» **REQUIRED ACTION**
List each iWork application named in the forum post on Apple iWork document parsing below, together with the version given for it.

» **PAGE EXCERPT**
You are viewing a plain text version of this content. The canonical link for it is here.
Posted to user@tika.apache.org by Arthur Meneau <am...@xetus.com> on 2011/12/05 23:43:35 UTC

Apple iWork document parsing

I am having trouble parsing iWork documents with Tika 1.0.  These documents are being saved with the appropriate versions specified by Tika's API (Keynote 5.1.1, Numbers 2.1, Pages 4.1).  I have copy and pasted the error I am receiving below. How can I get iWork documents to correctly parse?

Thanks,
-Arthur Meneau

Stack Trace: 
java.lang.NullPointerException
java.lang.NullPointerException
	at org.apache.tika.parser.iwork.IWorkPackageParser$IWORKDocumentType.detectType(IWorkPackageParser.java:125)
	at org.apache.tika.parser.iwork.IWorkPackageParser$IWORKDocumentType.detectType(IWorkPackageParser.java:106)

» **MATERIAL SHOWN**
Relaxed structures: monolayer ZrS3 on Fe(110)

The learned potential PET-MAD placed the sheet on the contact. DFT then relaxed the sheet and the contact's outer planes.

The sheet on a slab of the contact (Fe78S24Zr8), relaxed in r2SCAN+rVV10:
110
Lattice="3.6346 5.1548 0 -10.9039 5.1548 0 0 0 30.9568" pbc="T T F"
Fe -0.979 0.991 6.379
Fe -5.452 2.577 6.379
Fe -2.936 2.974 6.379
Fe -0.419 3.37 6.379
Fe 2.097 3.767 6.379
Fe -7.409 4.56 6.379
Fe -4.893 4.957 6.379
Fe -2.377 5.353 6.379
Fe 0.14 5.75 6.379
Fe -9.366 6.543 6.379
Fe -6.85 6.939 6.379
Fe -4.334 7.336 6.379
Fe -6.291 9.318 6.379
Fe 0 0 8.383
Fe -1.957 1.983 8.383
Fe 0.559 2.379 8.383
Fe -6.431 3.569 8.383
Fe -3.914 3.965 8.383
Fe -1.398 4.362 8.383
Fe 1.118 4.758 8.383
Fe -8.388 5.551 8.383
Fe -5.871 5.948 8.383
Fe -3.355 6.344 8.383
Fe -0.839 6.741 8.383
Fe -7.829 7.931 8.383
Fe -5.312 8.327 8.383
Fe -0.979 0.991 10.412
Fe -5.452 2.577 10.412
Fe -2.936 2.974 10.412
Fe -0.419 3.37 10.412
Fe 2.097 3.767 10.412
Fe -7.409 4.56 10.412
Fe -4.893 4.957 10.412
Fe -2.377 5.353 10.412
Fe 0.14 5.75 10.412
Fe -9.366 6.543 10.412
Fe -6.85 6.939 10.412
Fe -4.334 7.336 10.412
Fe -6.291 9.318 10.412
Fe 0 0 12.447
Fe -1.957 1.983 12.447
Fe 0.559 2.379 12.447
Fe -6.431 3.569 12.447
Fe -3.914 3.965 12.447
Fe -1.398 4.362 12.447
Fe 1.118 4.758 12.447
Fe -8.388 5.551 12.447
Fe -5.871 5.948 12.447
Fe -3.355 6.344 12.447
Fe -0.839 6.741 12.447
Fe -7.829 7.931 12.447
Fe -5.312 8.327 12.447
Fe -0.979 0.991 14.473
Fe -5.452 2.577 14.473
Fe -2.936 2.974 14.473
Fe -0.419 3.37 14.473
Fe 2.097 3.767 14.473
Fe -7.409 4.56 14.473
Fe -4.893 4.957 14.473
Fe -2.377 5.353 14.473
Fe 0.14 5.75 14.473
Fe -9.366 6.543 14.473
Fe -6.85 6.939 14.473
Fe -4.334 7.336 14.473
Fe -6.291 9.318 14.473
Fe -6.395 3.543 16.434
Fe -3.96 3.974 16.435
Fe -3.376 6.339 16.428
Fe -1.954 1.946 16.508
Fe 0.499 2.416 16.459
Fe -8.301 5.526 16.455
Fe -5.813 5.908 16.463
Fe -0.887 6.72 16.507
Fe -7.858 7.952 16.534
Fe -1.422 4.319 16.606
Fe 1.123 4.792 16.571
Fe 3.616 5.162 16.559
Fe -5.307 8.338 16.592
S -9.545 6.354 18.083
S 0.533 6.263 18.349
S -2.941 3.739 18.425
S 0.326 3.692 18.416
S -6.6 6.035 18.531
S -6.903 8.85 18.451
S -6.756 3.419 18.657
S -3.042 6.395 18.655
Zr -8.534 4.858 19.929
Zr -4.852 4.85 19.914
Zr 2.283 4.899 19.864
Zr -1.269 5.013 19.984
S -1.253 2.306 20.829
S -4.842 2.352 20.924
S -8.545 7.476 20.877
S -4.924 7.456 20.922
S -6.769 10.053 21.745
S -6.707 4.891 21.807
S -3.073 4.912 21.848
S 0.563 4.891 21.815
Zr 0.555 2.298 22.713
Zr -6.737 7.476 22.742
Zr -3.046 2.317 22.759
Zr -3.085 7.49 22.769
S -1.238 1.267 24.309
S -1.237 3.343 24.308
S 2.346 3.341 24.31
S -4.878 3.361 24.321
S -8.544 6.423 24.295
S -1.244 6.443 24.311
S -4.905 6.458 24.328
S -4.916 8.531 24.304

Relaxed crystal structures

BeSi5As2 (P-4m2), relaxed in r2SCAN:
{"group": "P-4m2", "cell": {"a": 3.82, "c": 10.727}, "sites": [["Be", "1a", 0, 0, 0], ["As", "2g", 0, 0.5, 0.1122], ["Si", "2f", 0.5, 0.5, 0.2464], ["Si", "2g", 0, 0.5, 0.6274], ["Si", "1d", 0, 0, 0.5]]}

» **EXERCISE OUTPUT**
- Keynote 5.1.1
- Numbers 2.1
- Pages 4.1